In the recap of the Jesseks' last session, who is named as the owner of the manor from which the ruby was stolen?
━━ Extracted text ━━
Last session, we followed the Jesseks on their first major job — the burglary of a valuable ruby, one of the seven Emperor’s Tears, from the stately manner of one Roland Molino, a wealthy director of the North Hook Trading Company. The job went off without a hitch, until the very end, when a rogue specter — one of the many that haunts Duskwall — attacked Aldo as he made off with the gem. He was saved by an unexpected ally: The Jesseks’ long-lost sister, Emma, who seems to have learned a few tricks in her absence, and is seemingly held captive by “Madame,” who commands Mr. Seek, a fearsome hunter. After failing to rescue Emma, Aldo returned to his brothers, who went about business as usual as low-level thieves in Crow’s Foot.
After fencing the jewel, the Jesseks were faced with a few opportunities for new scores, and we put it up to a reader poll to decide where they’d focus their efforts next. Here are the results!
Roric is looking to test Aldo and the Jesseks’ mettle, and Laroze is looking for help going after some dirty Bluecoats. We’ll focus on these two scores for the next session — since the Laroze job took the most votes, that’ll probably be the bulk of the session time, while the favor for Boss Roric will be a little more zoomed-out. Before we begin the next session loop, we’ll have a quick interlude with Emma, which will cover her downtime actions. For her, I chose Train and Indulge Vice — similar to Carver’s lineup. We’ll set a scene that envisions both of those activities and gives a glimpse into what she’s going through to kick off the session.
Interlude: Dalmore House
The world beyond the gilded gates of the Dalmore School for Young Ladies is a far cry from the grinding machinery and choking soot of Duskwall’s tangled cityscape. The stately manor that houses the orphanage is an imposing edifice of pale, weather-worn stone adorned with climbing red ivy.
━━━
━━ Input data ━━
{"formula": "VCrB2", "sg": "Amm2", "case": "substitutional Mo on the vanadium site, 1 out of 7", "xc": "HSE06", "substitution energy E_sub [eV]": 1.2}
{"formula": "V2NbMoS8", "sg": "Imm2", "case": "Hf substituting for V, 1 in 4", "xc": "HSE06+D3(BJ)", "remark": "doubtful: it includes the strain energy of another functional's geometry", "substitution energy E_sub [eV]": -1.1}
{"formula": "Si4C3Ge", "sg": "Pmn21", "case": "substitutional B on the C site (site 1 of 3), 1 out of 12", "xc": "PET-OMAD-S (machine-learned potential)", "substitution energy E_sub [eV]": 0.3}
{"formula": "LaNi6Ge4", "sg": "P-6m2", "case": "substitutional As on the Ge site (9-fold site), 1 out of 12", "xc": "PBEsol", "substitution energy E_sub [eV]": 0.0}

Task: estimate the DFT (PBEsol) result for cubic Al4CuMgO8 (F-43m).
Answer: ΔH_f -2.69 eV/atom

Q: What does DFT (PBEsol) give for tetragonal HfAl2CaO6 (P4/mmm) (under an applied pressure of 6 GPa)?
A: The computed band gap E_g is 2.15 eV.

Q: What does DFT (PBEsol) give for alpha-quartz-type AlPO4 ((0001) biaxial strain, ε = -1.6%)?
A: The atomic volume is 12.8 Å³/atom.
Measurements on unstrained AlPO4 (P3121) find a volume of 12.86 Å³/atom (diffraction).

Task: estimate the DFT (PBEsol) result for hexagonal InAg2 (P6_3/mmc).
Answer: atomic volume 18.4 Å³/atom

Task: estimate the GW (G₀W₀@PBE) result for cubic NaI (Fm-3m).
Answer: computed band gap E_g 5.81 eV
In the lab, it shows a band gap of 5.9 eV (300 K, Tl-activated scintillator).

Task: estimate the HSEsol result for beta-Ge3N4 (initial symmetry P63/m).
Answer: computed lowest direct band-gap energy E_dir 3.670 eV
━━━
━━ Input data ━━
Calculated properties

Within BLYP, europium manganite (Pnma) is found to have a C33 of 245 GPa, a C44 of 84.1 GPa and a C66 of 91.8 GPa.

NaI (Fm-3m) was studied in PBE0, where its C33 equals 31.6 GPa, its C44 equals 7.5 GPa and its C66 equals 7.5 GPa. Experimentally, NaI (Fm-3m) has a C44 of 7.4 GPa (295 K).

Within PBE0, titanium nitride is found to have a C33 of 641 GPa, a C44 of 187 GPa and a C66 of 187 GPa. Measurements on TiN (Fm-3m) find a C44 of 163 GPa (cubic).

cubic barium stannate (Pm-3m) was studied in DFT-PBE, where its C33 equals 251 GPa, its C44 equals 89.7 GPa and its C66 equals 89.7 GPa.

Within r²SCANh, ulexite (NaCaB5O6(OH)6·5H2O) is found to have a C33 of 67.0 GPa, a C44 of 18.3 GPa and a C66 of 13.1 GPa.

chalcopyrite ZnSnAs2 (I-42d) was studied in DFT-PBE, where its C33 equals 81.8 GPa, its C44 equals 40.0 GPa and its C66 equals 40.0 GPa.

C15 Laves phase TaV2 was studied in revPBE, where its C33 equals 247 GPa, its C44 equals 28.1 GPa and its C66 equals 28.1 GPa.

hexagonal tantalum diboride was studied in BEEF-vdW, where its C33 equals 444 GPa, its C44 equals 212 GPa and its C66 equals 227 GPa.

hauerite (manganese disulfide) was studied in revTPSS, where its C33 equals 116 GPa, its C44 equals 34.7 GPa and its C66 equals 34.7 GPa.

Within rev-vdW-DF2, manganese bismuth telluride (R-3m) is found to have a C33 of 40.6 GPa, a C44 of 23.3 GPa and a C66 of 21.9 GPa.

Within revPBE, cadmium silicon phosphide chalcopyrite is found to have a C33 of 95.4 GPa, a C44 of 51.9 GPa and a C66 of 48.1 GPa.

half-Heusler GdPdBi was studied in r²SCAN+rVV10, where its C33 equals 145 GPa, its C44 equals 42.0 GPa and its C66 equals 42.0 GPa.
━━━
━━ Input data ━━
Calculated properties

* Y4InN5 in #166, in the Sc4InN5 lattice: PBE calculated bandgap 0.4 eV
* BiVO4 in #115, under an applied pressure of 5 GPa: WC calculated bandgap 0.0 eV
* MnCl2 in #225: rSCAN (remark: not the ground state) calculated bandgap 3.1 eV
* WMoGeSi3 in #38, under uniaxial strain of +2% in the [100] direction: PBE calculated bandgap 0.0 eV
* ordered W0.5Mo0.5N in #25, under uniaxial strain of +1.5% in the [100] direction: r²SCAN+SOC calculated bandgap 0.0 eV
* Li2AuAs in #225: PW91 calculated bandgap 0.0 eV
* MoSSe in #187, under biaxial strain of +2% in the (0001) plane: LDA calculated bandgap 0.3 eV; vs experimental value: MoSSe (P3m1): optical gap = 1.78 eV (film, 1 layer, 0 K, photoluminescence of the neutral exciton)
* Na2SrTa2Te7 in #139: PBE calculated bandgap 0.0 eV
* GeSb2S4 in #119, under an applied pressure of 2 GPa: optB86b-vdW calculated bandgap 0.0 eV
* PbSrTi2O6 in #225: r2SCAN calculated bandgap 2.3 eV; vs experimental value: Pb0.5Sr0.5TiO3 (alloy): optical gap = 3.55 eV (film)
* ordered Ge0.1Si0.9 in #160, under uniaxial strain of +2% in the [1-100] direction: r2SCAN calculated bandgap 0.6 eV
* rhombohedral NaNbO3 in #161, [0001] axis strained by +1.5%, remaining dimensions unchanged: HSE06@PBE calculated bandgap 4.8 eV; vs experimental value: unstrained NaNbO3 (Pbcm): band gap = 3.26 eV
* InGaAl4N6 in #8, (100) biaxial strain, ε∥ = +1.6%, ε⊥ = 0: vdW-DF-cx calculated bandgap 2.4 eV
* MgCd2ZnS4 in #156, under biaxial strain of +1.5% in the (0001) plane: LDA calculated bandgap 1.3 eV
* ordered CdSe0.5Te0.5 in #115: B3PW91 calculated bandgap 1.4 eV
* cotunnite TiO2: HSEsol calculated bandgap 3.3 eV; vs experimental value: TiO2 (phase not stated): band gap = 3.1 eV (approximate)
━━━
Task answer:
Roland Molino, a wealthy director of the North Hook Trading Company.